A couple of years later, my brother found a 303-rifle shell, and having a keen interest in firearms, decided to experiment. He placed the shell in a vise, used a plank for protection, and hit the blunt end of the shell with a hammer. I chose to watch through the window, forgetting it had one pane missing. The force of the explosion threw me backwards as though I had received a punch on the forehead – but I felt no pain. I soon discovered a shell fragment had penetrated just above my eye and lodged against the bone.  Again I survived with both eyes intact.

Two or three years later and back on the farm, I had acquired a .22 calibre rifle. One day while hunting rabbits with a friend, I forgot about safety and began carrying the rifle horizontally behind my back. I had thrown my arms over it, gripping it with my elbows, an absolutely silly, teenage stunt. I soon realized I had the business end of the gun pointing to my right, straight at my friend, and returned the gun to a safer position. Only then did I notice I had left the gun cocked and the safety off. At another time, I raised the rifle to shoot at a sparrow. When it flew away, I swung the gun down quickly. It fired, making a hole in a board I stood on – one inch from the little toe of my right foot.

Somehow I managed to survive my teens without shooting a friend or blasting off any toes.  Not long after that, killing myself and a friend came too close to reality.

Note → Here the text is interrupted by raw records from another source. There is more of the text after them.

O -7.347 2.024 -4.407
Sn -7.654 -1.865 -4.251
Hf -16.267 1.493 -4.276
O -14.307 2.083 -4.319
O -11.264 1.621 -3.744
O -9.018 -0.366 -3.607
O -6.261 -0.611 -3.221
O -13.302 -0.487 -3.189
O -11.011 -2.071 -2.905
O -14.273 4.429 -2.768
O -11.466 4.162 -2.617
O -8.215 -2.542 -2.392
O -9.173 2.077 -2.341
O -16.206 2.214 -2.289
Sn -9.629 -1.061 -1.768
Sn -16.494 -1.15 -1.728
Sn -2.745 -1.018 -1.676
Hf -18.208 2.259 -1.729
Hf -11.086 2.448 -1.723
O -9.72 -5.308 -1.643
O -6.244 1.711 -1.621
O -13.105 1.892 -1.628
Sn -11.777 -3.413 -1.484
O -17.833 0.25 -1.351
Hf -13.04 -0.148 -1.266
O -11.053 0.291 -1.317
Sn -7.707 2.968 -1.284
Sn -14.704 3.059 -1.275
Hf -6.243 -0.376 -1.229
O -4.387 0.167 -0.958
O -15.04 -0.116 -0.758
O -10.754 6.383 -0.764
O -8.187 -0.188 -0.676
O -9.344 4.144 -0.724
O -5.899 -2.284 -0.606
O -12.878 -2.015 -0.527
O -10.172 -2.464 -0.346
O -13.323 4.255 -0.257
O -13.342 -4.547 -0.223
O -7.788 -4.215 0.281
O -11.021 2.499 0.332
O -15.208 2.305 0.568
O -8.16 2.277 0.658
O -19.666 -0.066 0.811
O -13.016 0.346 0.808
O -6.13 0.154 0.897
Sn -13.597 -3.052 1.147
Sn -6.345 -2.978 1.255
Sn -15.012 0.399 1.263
Sn -9.591 3.708 1.309
O -16.932 -0.204 1.438
O -10.038 -0.187 1.417
O -3 -0.159 1.434
Sn -8.069 0.358 1.392
O -7.952 -1.78 1.648
O -14.949 -1.678 1.632
O -11.045 5.06 1.642
Hf -9.964 -2.34 1.69
Hf -2.742 -2.177 1.721
Sn -8.162 -5.633 1.768
Sn -4.565 1.1 1.762
Sn -11.49 1.163 1.793
O -11.984 -2.336 2.136
O -4.757 -2.162 2.208
O -9.557 -4.194 2.481
O -12.837 2.631 2.464
O -6.693 -4.457 2.606
O -10.083 2.363 2.79
O -14.621 0.563 3.232
O -7.848 0.679 3.359
O -10.014 -1.757 3.623
O -11.96 0.357 3.64
O -6.54 -2.209 4.132
Hf -4.681 -1.567 4.242
O -13.819 -2.097 4.348
Hf -11.836 -1.579 4.282
Sn -13.312 1.824 4.272
Hf -6.971 -4.097 4.568
Sn -15.298 -0.772 4.663
Sn -8.287 -0.919 4.8
O -4.599 -3.721 4.862
O -16.454 0.869 5.077
O -11.818 2.757 5.273
O -8.762 -4.025 5.432
O -9.728 0.731 5.538
O -13.917 0.519 5.825
O -11.671 -1.238 6.322
Hf -5.148 -4.877 6.686
O -8.86 -1.648 7.226
Hf -8.541 -3.533 7.573
Hf -13.171 0.42 7.984
O -11.15 -1.127 8.826

Hf in place of one O atom (Hf16O71Sn21, charge +3, atomic moments summing to 0.7 μB), loosely relaxed in r2SCAN+rVV10:
108
Lattice="-6.4536 -1.0653 -9.0827 -4.3822 -5.6743 9.0827 -10.2578 6.738 0.0016" pbc="T T T"
O -10.347 1.396 -8.803
Sn -7.397 -0.695 -7.852
Hf -12.578 3.393 -7.314
O -14.569 3.605 -6.819
O -12.301 1.516 -6.635
O -9.582 1.293 -6.249
O -7.161 -0.518 -5.828
O -11.473 -0.709 -5.46
O -4.221 -0.539 -5.391
O -9.292 -2.76 -5.26
O -12.508 4.04 -5.269
Sn -5.876 0.744 -4.823
Sn -12.831 0.781 -4.782
Hf -14.512 4.176 -4.787
O -16.474 3.605 -4.693
O -14.364 2.07 -4.441
O -7.318 2.079 -4.38
Sn -7.736 -1.847 -4.328
Hf -16.33 1.474 -4.308
Hf -9.321 1.54 -4.267
O -11.306 1.664 -3.771
O -9.044 -0.355 -3.643
O -13.364 -0.589 -3.307
O -6.289 -0.62 -3.338
O -11.03 -2.192 -2.799
O -14.268 4.352 -2.768
O -11.45 4.201 -2.463
O -8.217 -2.56 -2.445
O -16.241 2.116 -2.305
O -9.216 2.13 -2.233
Sn -9.588 -1.084 -1.786
Hf -18.201 2.295 -1.777
Sn -16.509 -1.2 -1.73
O -13.183 1.756 -1.678
Hf -11.192 2.293 -1.718
Sn -12.915 5.484 -1.737
O -9.813 -5.222 -1.637
O -6.188 1.726 -1.636
O -11.103 0.203 -1.352
O -4.076 0.158 -1.415
Hf -6.09 -0.415 -1.326
Hf -13.085 -0.292 -1.298
O -17.925 0.161 -1.292
Sn -14.735 2.956 -1.28
Sn -7.713 2.964 -1.188
Sn -11.688 -3.427 -1.122
O -1.069 -0.168 -0.901
O -15.073 -0.201 -0.765
O -8.055 -0.22 -0.779
O -5.864 -2.301 -0.664
O -9.135 4.347 -0.517
O -13.011 -2.12 -0.398
O -10.125 -2.414 -0.28
O -13.356 4.205 -0.253
O -7.826 -4.216 0.221
O -10.991 2.476 0.286
O -15.235 2.272 0.581
O -20.031 0.164 0.695
O -5.97 0.223 0.737
O -8.162 2.267 0.693
O -11.917 -4.371 0.848
O -13.048 0.309 0.768
Sn -6.373 -2.992 1.182
Sn -7.967 0.325 1.28
Sn -15.036 0.354 1.268
Sn -13.436 -3.009 1.427
O -17.025 -0.177 1.379
O -9.962 -0.171 1.417
O -2.939 -0.142 1.373
Sn -9.637 3.682 1.35
O -7.904 -1.749 1.648
O -11.15 5.027 1.588
Sn -8.282 -5.615 1.675
O -14.97 -1.723 1.723
Sn -11.486 1.104 1.736
Hf -9.929 -2.277 1.751
Hf -2.894 -2.247 1.758
Sn -4.476 1.127 1.774
O -11.884 -2.068 2.339
O -4.881 -2.147 2.276
O -12.877 2.595 2.397
O -9.575 -4.151 2.477
O -6.792 -4.423 2.558
O -10.144 2.343 2.787
O -14.827 0.608 3.31
O -7.791 0.616 3.294
O -12.01 0.371 3.625
O -9.793 -1.684 3.818
Sn -13.355 1.816 4.181
Hf -4.825 -1.507 4.32
O -6.821 -2.155 4.442
Hf -11.751 -1.502 4.375
Hf -7.057 -4.214 4.455
O -13.756 -2.011 4.461
O -4.787 -3.747 4.748
Sn -15.326 -0.811 4.729
Sn -8.276 -0.748 4.753
O -8.787 -4.003 5.346
O -11.896 2.679 5.283
O -9.707 0.616 5.462
O -16.671 0.815 5.528
O -14.012 0.578 5.847
O -11.76 -1.156 6.473
Hf -5.095 -4.641 6.563
O -8.728 -1.563 6.64
Hf -8.67 -3.436 7.398
Hf -13.258 0.477 7.823
O -10.633 -1.483 8.82

Hf in place of one O atom (Hf16O71Sn21, charge +1, atomic moments summing to 0.8 μB), loosely relaxed in r2SCAN+rVV10:
108
Lattice="-6.4536 -1.0653 -9.0827 -4.3822 -5.6743 9.0827 -10.2578 6.738 0.0016" pbc="T T T"
O -10.376 1.452 -8.773
Sn -7.454 -1.012 -8.033
Hf -12.656 3.485 -7.341
O -14.599 3.503 -6.816
O -12.238 1.571 -6.65
O -9.358 1.381 -6.346
O -7.316 -0.629 -6.001
O -11.339 -0.581 -5.428
O -9.228 -2.7 -5.34
O -4.195 -0.78 -5.331
O -12.484 3.968 -5.294
Sn -12.855 0.77 -4.836
Hf -14.475 4.078 -4.766
O -16.475 3.59 -4.691
Sn -5.376 0.643 -4.468
O -7.552 2.136 -4.477
O -14.379 1.992 -4.416
Sn -7.708 -1.835 -4.334
Hf -16.364 1.48 -4.338
Hf -9.482 1.561 -4.24
O -11.418 1.691 -3.752
O -9.075 -0.36 -3.651
O -13.34 -0.574 -3.325
O -6.286 -0.733 -3.23
O -14.239 4.334 -2.765
O -10.988 -2.338 -2.714
O -8.223 -2.579 -2.459
O -11.437 4.164 -2.491
O -16.23 2.111 -2.283
O -9.249 2.117 -2.267
Sn -16.608 -1.147 -1.757
Sn -9.577 -1.115 -1.771
Hf -18.219 2.259 -1.762
Sn -12.855 5.565 -1.823
O -6.108 1.745 -1.735
Hf -11.256 2.314 -1.722
O -9.93 -5.048 -1.576
O -13.215 1.717 -1.604
O -18.127 0.132 -1.431
O -11.122 0.159 -1.398
O -4.075 0.164 -1.421
Hf -13.098 -0.355 -1.323
Sn -14.738 3.009 -1.274
Sn -7.664 2.968 -1.278
Sn -11.407 -3.73 -1.208
Hf -6.045 -0.369 -1.25
O -1.039 -0.289 -0.931
O -15.107 -0.226 -0.761
O -8.061 -0.21 -0.762
O -12.864 -2.289 -0.599
O -5.795 -2.244 -0.563
O -9.109 4.359 -0.644
O -13.285 4.219 -0.312
O -10.066 -2.465 -0.245
O -7.639 -4.192 0.18
O -10.985 2.415 0.259
O -8.139 2.28 0.616
O -11.93 -4.56 0.703
O -20.104 -0.022 0.679
O -15.12 2.346 0.656
O -13.071 0.175 0.789
O -5.959 0.315 0.759
Sn -13.555 -2.827 1.199
Sn -9.613 3.65 1.241
Sn -6.343 -3.031 1.278
O -3.013 -0.196 1.294
Sn -15.118 0.414 1.26
Sn -7.95 0.384 1.265
O -17.122 -0.071 1.408
O -9.982 -0.13 1.395
O -11.207 4.831 1.578
Hf -2.97 -2.333 1.722
Hf -9.747 -2.125 1.726
O -7.802 -1.677 1.661
O -15.031 -1.635 1.688
Sn -11.545 1.121 1.735
Sn -8.508 -5.459 1.755
Sn -4.427 1.166 1.772
O -11.889 -2.237 2.234
O -4.889 -2.068 2.304
O -12.897 2.56 2.426
O -10.119 2.325 2.743
Hf -11.486 -4.292 2.758
O -6.903 -4.245 2.809
O -7.774 0.592 3.274
O -14.911 0.721 3.284
O -12.047 0.354 3.572
O -9.829 -1.69 3.809
Sn -13.39 1.825 4.27
O -13.868 -1.995 4.375
Hf -11.864 -1.471 4.379
Hf -4.723 -1.442 4.353
O -6.689 -1.996 4.47
O -4.542 -3.537 4.71
Sn -15.371 -0.72 4.719
Hf -6.469 -4.128 4.759
Sn -8.271 -0.781 4.781
O -11.875 2.69 5.273
O -8.364 -3.921 5.423
O -9.703 0.629 5.433
O -16.685 0.71 5.46
O -13.89 0.455 5.712
O -11.599 -1.308 6.345
O -8.74 -1.49 6.677
O -6.449 -3.535 6.906
Hf -8.439 -3.378 7.376
Hf -13.612 0.61 7.73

With permission, we climbed to the top of a grain elevator to take pictures from the little window at the top. Stupidly, we set off a firecracker, totally forgetting that the grain dust in the air inside an elevator could explode, destroying the building. It didn’t happen. We left alive and well, thanked the elevator manager, and took the film to the drugstore. Within two months, an elevator in another town exploded, impressing on our teenage brains how lucky we had been.When we think back, all of us should thank God we survived to live beyond our teens.